Check each statement against the text on Turkish coffee below and answer yes or no, quoting the deciding words exactly. Statements: (a) the grinder must be able to grind the beans to the fineness of flour; (b) a heaping spoonful of hawaij is added to the grounds; (c) the cezve is reheated on a medium-low setting.

PASSAGE TO READ:
Start of Block

These days I prepare Turkish coffee in the morning, which tastes much better than my ordinary coffee, and is easier to make because only the Cezve (Turkish coffee brewing pot with a long handle) needs to be rinsed out to make it ready for brewing again.
I had been making coffee with a Vietnamese Phin drip coffee maker, but cleanup is a bit of a hassle afterwards, and so when I saw a YouTube video about Turkish coffee, I had to give it a try.
To make Turkish coffee, you do need to buy a coffee bean grinder that can grind the beans as fine as flour. This is important, because when the coffee beans are so fine, then when hot water is added, it almost brews instantly, though you should let it sit for five minutes just to make it taste more full-bodied. Coffee grinders are very affordable these days, and you only need to make sure you spin the adjuster to its finest setting, and you’re ready to go.
To make the coffee, what I do is put two heaping spoons full of fine coffee grounds into my cezve, since mine is the size which makes two of my cup’s worth. I also bought some Hawaij, which is a kind of spice the Middle East likes to add to their coffee. Hawaij, if I remember correctly, translates to something like ‘The Essentials’, by which they mean it is an essential spice for coffee, and other things I’ve heard as well, though they use a different mixture by the same name for different dishes. For the hawaij, I only add the tip of a spoon’s worth to the coffee grounds in the cezve, because the stuff is STRONG, and you need a lite touch to avoid making your coffee undrinkable.
Then I boil some water real quick, and once it’s boiling, I pour it into the cezve in a way that thoroughly saturates the coffee grounds and hawaij in the cezve, and add boiling water up to a little less than an inch from the top. Leaving room at the top is important because in five minutes, you put the cezve with your coffee on your stove to give it a quick reboil, and the fine coffee grounds cause the coffee to foam at the top, and you don’t want it to spill over the edge of the pot.
Then I let it sit for five minutes, and this is just to let the hot water turn into coffee throroughly.
After five minutes, just to heat it up again real quick before pouring a cup, you put the cezve onto medium-low heat, and WATCH it carefully. It will start to foam after a minute or two on the heat, and you let it foam to the top without spilling over, and then remove it from the heat.

End of Block

DATA EXTRACTS:
Start of Block

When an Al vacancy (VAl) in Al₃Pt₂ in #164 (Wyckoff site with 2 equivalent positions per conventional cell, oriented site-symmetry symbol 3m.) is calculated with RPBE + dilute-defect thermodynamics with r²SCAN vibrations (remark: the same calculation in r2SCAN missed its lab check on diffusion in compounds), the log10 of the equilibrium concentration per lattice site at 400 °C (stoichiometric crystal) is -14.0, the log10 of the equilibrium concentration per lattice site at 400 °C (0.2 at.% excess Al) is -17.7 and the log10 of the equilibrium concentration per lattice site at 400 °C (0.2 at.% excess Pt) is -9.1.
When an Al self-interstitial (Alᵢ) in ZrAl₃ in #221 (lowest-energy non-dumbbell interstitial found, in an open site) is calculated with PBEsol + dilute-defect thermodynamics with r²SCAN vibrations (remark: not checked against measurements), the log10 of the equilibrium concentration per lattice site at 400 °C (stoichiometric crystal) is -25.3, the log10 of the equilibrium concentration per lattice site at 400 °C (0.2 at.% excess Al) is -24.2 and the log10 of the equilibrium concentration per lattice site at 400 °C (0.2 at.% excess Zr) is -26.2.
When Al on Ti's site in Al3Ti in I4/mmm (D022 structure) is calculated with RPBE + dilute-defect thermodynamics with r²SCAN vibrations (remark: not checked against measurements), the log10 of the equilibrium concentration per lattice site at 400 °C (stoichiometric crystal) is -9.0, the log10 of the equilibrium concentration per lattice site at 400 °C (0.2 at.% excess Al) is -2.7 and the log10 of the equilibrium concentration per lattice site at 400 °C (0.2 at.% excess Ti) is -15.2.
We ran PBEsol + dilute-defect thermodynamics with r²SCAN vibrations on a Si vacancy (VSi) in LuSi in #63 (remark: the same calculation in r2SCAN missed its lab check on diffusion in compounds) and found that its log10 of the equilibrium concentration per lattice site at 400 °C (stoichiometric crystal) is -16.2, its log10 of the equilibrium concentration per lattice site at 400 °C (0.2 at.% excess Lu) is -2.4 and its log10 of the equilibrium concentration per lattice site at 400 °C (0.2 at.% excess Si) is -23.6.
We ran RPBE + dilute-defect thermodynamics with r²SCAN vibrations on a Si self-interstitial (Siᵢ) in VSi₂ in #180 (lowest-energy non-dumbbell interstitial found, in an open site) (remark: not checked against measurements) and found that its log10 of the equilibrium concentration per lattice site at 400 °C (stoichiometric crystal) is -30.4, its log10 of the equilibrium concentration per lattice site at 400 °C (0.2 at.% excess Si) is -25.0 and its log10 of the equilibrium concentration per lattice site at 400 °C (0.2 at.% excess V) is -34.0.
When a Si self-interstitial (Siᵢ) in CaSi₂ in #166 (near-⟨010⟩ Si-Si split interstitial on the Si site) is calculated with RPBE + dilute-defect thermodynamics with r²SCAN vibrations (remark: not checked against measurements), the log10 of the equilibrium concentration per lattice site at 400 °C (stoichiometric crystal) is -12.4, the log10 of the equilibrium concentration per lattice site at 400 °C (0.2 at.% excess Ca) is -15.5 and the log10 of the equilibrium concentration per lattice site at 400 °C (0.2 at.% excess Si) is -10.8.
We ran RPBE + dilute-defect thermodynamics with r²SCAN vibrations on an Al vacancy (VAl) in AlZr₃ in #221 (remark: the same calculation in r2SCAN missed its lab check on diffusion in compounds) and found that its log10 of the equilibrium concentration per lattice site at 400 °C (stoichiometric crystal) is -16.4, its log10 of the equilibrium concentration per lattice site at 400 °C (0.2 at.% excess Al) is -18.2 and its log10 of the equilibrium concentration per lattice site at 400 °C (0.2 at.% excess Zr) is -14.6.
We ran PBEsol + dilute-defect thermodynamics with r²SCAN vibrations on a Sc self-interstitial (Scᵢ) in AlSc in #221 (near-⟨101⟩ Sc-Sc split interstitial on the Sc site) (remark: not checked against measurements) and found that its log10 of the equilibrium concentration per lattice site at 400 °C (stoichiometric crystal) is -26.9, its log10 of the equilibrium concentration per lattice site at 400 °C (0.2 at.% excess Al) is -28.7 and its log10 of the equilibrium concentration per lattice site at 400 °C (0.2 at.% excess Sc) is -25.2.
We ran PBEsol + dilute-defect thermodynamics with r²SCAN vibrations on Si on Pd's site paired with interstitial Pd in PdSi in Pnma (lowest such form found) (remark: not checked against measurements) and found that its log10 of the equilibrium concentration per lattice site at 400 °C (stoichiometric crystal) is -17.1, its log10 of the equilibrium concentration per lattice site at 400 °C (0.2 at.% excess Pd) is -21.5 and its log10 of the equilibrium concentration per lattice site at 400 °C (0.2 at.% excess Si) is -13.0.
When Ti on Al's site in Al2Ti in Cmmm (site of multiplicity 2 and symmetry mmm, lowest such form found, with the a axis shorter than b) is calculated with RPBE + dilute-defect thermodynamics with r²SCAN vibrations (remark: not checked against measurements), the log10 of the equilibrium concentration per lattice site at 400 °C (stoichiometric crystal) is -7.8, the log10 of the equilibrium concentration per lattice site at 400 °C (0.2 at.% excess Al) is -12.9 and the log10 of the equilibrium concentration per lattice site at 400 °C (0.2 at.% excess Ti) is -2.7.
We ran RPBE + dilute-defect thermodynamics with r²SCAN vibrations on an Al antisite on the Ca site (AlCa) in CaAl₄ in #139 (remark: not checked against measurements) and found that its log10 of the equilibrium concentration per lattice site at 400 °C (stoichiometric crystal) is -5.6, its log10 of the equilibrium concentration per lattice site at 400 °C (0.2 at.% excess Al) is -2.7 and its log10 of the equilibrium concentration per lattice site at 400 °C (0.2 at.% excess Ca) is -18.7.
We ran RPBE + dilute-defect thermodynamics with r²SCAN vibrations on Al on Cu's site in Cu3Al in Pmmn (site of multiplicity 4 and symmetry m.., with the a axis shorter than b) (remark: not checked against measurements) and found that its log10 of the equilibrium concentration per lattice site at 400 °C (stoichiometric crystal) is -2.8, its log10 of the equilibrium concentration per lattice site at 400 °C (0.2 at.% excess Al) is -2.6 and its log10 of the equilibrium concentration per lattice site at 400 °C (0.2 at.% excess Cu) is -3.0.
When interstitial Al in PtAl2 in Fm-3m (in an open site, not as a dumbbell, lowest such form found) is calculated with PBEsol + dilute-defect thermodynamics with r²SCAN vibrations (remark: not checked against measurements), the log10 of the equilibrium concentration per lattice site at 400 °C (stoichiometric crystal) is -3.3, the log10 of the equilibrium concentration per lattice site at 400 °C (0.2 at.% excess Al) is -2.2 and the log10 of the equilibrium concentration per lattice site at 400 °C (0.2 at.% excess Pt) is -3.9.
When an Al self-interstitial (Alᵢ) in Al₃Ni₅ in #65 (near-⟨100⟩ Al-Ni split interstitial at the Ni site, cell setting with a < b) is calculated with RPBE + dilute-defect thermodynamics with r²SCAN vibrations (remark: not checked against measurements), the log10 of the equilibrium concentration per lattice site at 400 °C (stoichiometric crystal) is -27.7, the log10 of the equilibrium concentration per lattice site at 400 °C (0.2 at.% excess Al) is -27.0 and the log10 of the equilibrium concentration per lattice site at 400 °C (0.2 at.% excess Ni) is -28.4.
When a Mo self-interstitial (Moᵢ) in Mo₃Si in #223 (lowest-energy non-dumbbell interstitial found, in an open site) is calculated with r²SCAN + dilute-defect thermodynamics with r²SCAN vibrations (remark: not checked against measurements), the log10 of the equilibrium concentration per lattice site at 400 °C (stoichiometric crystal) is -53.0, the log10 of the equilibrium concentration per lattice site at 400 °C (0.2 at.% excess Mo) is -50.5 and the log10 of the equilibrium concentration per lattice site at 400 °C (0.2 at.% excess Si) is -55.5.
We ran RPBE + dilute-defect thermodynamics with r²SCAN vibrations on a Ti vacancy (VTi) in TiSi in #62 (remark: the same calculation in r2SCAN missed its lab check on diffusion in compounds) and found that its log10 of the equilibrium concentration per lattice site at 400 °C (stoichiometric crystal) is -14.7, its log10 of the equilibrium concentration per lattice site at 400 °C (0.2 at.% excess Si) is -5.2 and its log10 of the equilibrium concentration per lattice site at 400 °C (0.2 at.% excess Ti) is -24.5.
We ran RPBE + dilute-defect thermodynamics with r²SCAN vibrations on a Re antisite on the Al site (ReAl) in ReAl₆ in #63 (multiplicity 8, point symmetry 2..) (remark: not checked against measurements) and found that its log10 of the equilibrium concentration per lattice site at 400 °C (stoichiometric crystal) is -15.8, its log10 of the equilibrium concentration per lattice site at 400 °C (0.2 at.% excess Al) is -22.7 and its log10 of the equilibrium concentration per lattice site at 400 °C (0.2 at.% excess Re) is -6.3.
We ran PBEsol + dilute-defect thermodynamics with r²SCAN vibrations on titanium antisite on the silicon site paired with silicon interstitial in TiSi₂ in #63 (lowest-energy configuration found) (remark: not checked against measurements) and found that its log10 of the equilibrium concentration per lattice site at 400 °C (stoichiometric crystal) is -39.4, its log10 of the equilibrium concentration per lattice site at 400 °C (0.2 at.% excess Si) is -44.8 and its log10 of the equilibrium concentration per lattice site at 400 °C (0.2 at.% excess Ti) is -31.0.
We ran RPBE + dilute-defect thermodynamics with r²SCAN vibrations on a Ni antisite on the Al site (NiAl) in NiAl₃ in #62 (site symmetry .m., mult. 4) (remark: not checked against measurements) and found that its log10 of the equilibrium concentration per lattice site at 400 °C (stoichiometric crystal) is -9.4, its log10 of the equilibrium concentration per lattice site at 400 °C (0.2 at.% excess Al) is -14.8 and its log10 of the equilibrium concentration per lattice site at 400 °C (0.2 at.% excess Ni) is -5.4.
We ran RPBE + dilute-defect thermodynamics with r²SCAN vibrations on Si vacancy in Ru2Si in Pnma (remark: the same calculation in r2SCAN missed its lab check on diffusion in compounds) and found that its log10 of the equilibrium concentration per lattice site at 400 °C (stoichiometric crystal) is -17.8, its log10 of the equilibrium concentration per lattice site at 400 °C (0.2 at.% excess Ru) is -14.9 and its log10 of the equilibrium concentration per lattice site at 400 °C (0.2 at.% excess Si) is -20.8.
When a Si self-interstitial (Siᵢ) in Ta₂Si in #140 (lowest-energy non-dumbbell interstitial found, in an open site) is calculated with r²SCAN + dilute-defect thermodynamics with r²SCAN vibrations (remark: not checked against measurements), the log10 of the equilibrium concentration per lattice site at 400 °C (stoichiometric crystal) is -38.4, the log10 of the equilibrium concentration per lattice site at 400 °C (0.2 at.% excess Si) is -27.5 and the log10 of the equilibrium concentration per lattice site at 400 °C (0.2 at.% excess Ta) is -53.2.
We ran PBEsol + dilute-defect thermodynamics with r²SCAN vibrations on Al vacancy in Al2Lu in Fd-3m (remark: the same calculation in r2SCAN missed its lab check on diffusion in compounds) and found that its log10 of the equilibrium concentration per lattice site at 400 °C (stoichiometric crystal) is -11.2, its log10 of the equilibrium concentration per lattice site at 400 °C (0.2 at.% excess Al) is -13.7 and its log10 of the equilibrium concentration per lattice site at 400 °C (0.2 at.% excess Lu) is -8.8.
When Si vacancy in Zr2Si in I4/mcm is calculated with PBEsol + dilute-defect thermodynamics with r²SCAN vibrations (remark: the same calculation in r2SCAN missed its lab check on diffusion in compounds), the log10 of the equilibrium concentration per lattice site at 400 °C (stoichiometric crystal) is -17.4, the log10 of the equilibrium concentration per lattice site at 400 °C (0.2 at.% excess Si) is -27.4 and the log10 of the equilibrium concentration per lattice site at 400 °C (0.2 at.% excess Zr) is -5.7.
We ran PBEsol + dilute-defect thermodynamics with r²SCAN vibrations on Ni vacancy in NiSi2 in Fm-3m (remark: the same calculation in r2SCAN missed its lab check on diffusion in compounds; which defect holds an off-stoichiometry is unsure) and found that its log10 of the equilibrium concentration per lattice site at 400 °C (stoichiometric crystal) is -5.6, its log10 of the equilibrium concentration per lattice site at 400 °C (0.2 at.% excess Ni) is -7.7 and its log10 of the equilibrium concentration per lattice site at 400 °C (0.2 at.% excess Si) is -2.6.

End of Block

SOLVED PROBLEM:
(a) Yes: "you do need to buy a coffee bean grinder that can grind the beans as fine as flour"
(b) No: "For the hawaij, I only add the tip of a spoon’s worth"
(c) Yes: "you put the cezve onto medium-low heat"